**Aim of the exercise:**
Work out how many lines in the records below include the string "held", and reply with that number alone.

**Extracted data:**
Relaxed structures: Zn2Sn3O8

One point defect at a time was put into Zn2Sn3O8: O vacancy (next to 3 Sn); Zn vacancy (4-fold site). The perfect cell has 26 atoms. Its lattice was held, and the atoms relaxed.

Zn2Sn3O8 (P63mc), relaxed in PBEsol (VASP):
{"group": "P6_3mc", "cell": {"a": 6.268, "c": 9.302}, "sites": [["O", "2a", 0, 0, 0.3601], ["O", "2b", "1/3", "2/3", 0.1257], ["O", "6c", 0.0321, 0.516, 0.3714], ["O", "6c", 0.1665, 0.3329, 0.6381], ["Sn", "6c", 0.1641, 0.3281, 0.2448], ["Zn", "2b", "1/3", "2/3", 0.5408], ["Zn", "2b", "1/3", "2/3", 0.9041]]}

A neutral O vacancy (next to 3 Sn) in Zn2Sn3O8 (P63mc), 26-atom cell, relaxed in PBEsol (VASP):
{"group": "P3m1", "cell": {"a": 6.268, "c": 9.302}, "sites": [["O", "1a", 0, 0, 0.3593], ["O", "1b", "1/3", "2/3", 0.1265], ["O", "1c", "2/3", "1/3", 0.633], ["O", "3d", 0.0296, 0.5148, 0.3695], ["O", "3d", 0.1678, 0.3357, 0.6354], ["O", "3d", 0.3272, 0.1636, 0.1329], ["O", "3d", 0.5153, 0.0306, 0.8743], ["Sn", "3d", 0.1639, 0.3278, 0.2438], ["Sn", "3d", 0.3211, 0.1605, 0.7479], ["Zn", "1b", "1/3", "2/3", 0.5382], ["Zn", "1b", "1/3", "2/3", 0.9048], ["Zn", "1c", "2/3", "1/3", 0.0417], ["Zn", "1c", "2/3", "1/3", 0.4121]]}

A neutral Zn vacancy (4-fold site) in Zn2Sn3O8 (P63mc), 26-atom cell, spin-polarized, relaxed in PBEsol (VASP):
{"group": "P3m1", "cell": {"a": 6.268, "c": 9.302}, "sites": [["O", "1a", 0, 0, 0.3524], ["O", "1a", 0, 0, 0.8588], ["O", "1b", "1/3", "2/3", 0.1307], ["O", "1c", "2/3", "1/3", 0.6235], ["O", "3d", 0.0312, 0.5156, 0.3727], ["O", "3d", 0.1686, 0.3371, 0.6414], ["O", "3d", 0.3389, 0.1695, 0.1369], ["O", "3d", 0.5278, 0.0557, 0.877], ["Sn", "3d", 0.1667, 0.3334, 0.2404], ["Sn", "3d", 0.3288, 0.1644, 0.7458], ["Zn", "1b", "1/3", "2/3", 0.5377], ["Zn", "1c", "2/3", "1/3", 0.0336], ["Zn", "1c", "2/3", "1/3", 0.4037]]}
Relaxed crystal structures

SmCuW2O8 (P-1), relaxed in r2SCAN:
{"group": "P-1", "cell": {"a": 7.164, "b": 7.343, "c": 7.465, "alpha": 115.18, "beta": 115.29, "gamma": 91.39}, "sites": [["Sm", "2i", 0.1775, 0.2827, 0.4528], ["Cu", "2i", 0.2258, 0.6869, -0.0324], ["W", "2i", 0.2714, 0.3006, 0.0327], ["W", "2i", 0.3526, 0.8965, 0.6998], ["O", "2i", 0.0565, 0.3118, 0.1004], ["O", "2i", 0.1446, 0.9909, 0.8019], ["O", "2i", 0.1771, 0.6393, 0.5521], ["O", "2i", 0.1918, 0.3638, 0.8074], ["O", "2i", 0.2851, 0.9864, 0.5033], ["O", "2i", 0.39, 0.1722, 0.263], ["O", "2i", 0.4672, 0.5352, 0.2639], ["O", "2i", 0.4832, 0.8269, 0.0138]]}

Relaxed structures: La2NiCuGe2

Biaxial strain was applied to La2NiCuGe2 in the (0001) plane. Positive strain is tensile. The atoms and the rest of the lattice relaxed, so that the only stress is the imposed one.

La2NiCuGe2 (P-6m2), relaxed in PBEsol (VASP):
{"group": "P-6m2", "cell": {"a": 4.161, "c": 8.392}, "sites": [["Cu", "1d", "1/3", "2/3", 0.5], ["Ge", "1b", 0, 0, 0.5], ["Ge", "1c", "1/3", "2/3", 0], ["La", "2i", "2/3", "1/3", 0.2415], ["Ni", "1a", 0, 0, 0]]}

La2NiCuGe2 (P-6m2), -1% biaxial strain in the (0001) plane, relaxed in PBEsol (VASP):
{"group": "P-6m2", "cell": {"a": 4.119, "c": 8.47}, "sites": [["Cu", "1d", "1/3", "2/3", 0.5], ["Ge", "1b", 0, 0, 0.5], ["Ge", "1c", "1/3", "2/3", 0], ["La", "2i", "2/3", "1/3", 0.2414], ["Ni", "1a", 0, 0, 0]]}

La2NiCuGe2 (P-6m2), +1% biaxial strain in the (0001) plane, relaxed in PBEsol (VASP):
{"group": "P-6m2", "cell": {"a": 4.202, "c": 8.291}, "sites": [["Cu", "1d", "1/3", "2/3", 0.5], ["Ge", "1b", 0, 0, 0.5], ["Ge", "1c", "1/3", "2/3", 0], ["La", "2i", "2/3", "1/3", 0.242], ["Ni", "1a", 0, 0, 0]]}

La2NiCuGe2 (P-6m2), +2% biaxial strain in the (0001) plane, relaxed in PBEsol (VASP):
{"group": "P-6m2", "cell": {"a": 4.244, "c": 8.173}, "sites": [["Cu", "1d", "1/3", "2/3", 0.5], ["Ge", "1b", 0, 0, 0.5], ["Ge", "1c", "1/3", "2/3", 0], ["La", "2i", "2/3", "1/3", 0.243], ["Ni", "1a", 0, 0, 0]]}

La2NiCuGe2 (P-6m2), +2% biaxial strain in the (0001) plane, other dimensions held, relaxed in PBEsol (VASP):
{"group": "P-6m2", "cell": {"a": 4.244, "c": 8.392}, "sites": [["Cu", "1d", "1/3", "2/3", 0.5], ["Ge", "1b", 0, 0, 0.5], ["Ge", "1c", "1/3", "2/3", 0], ["La", "2i", "2/3", "1/3", 0.2412], ["Ni", "1a", 0, 0, 0]]}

**Response area:**
2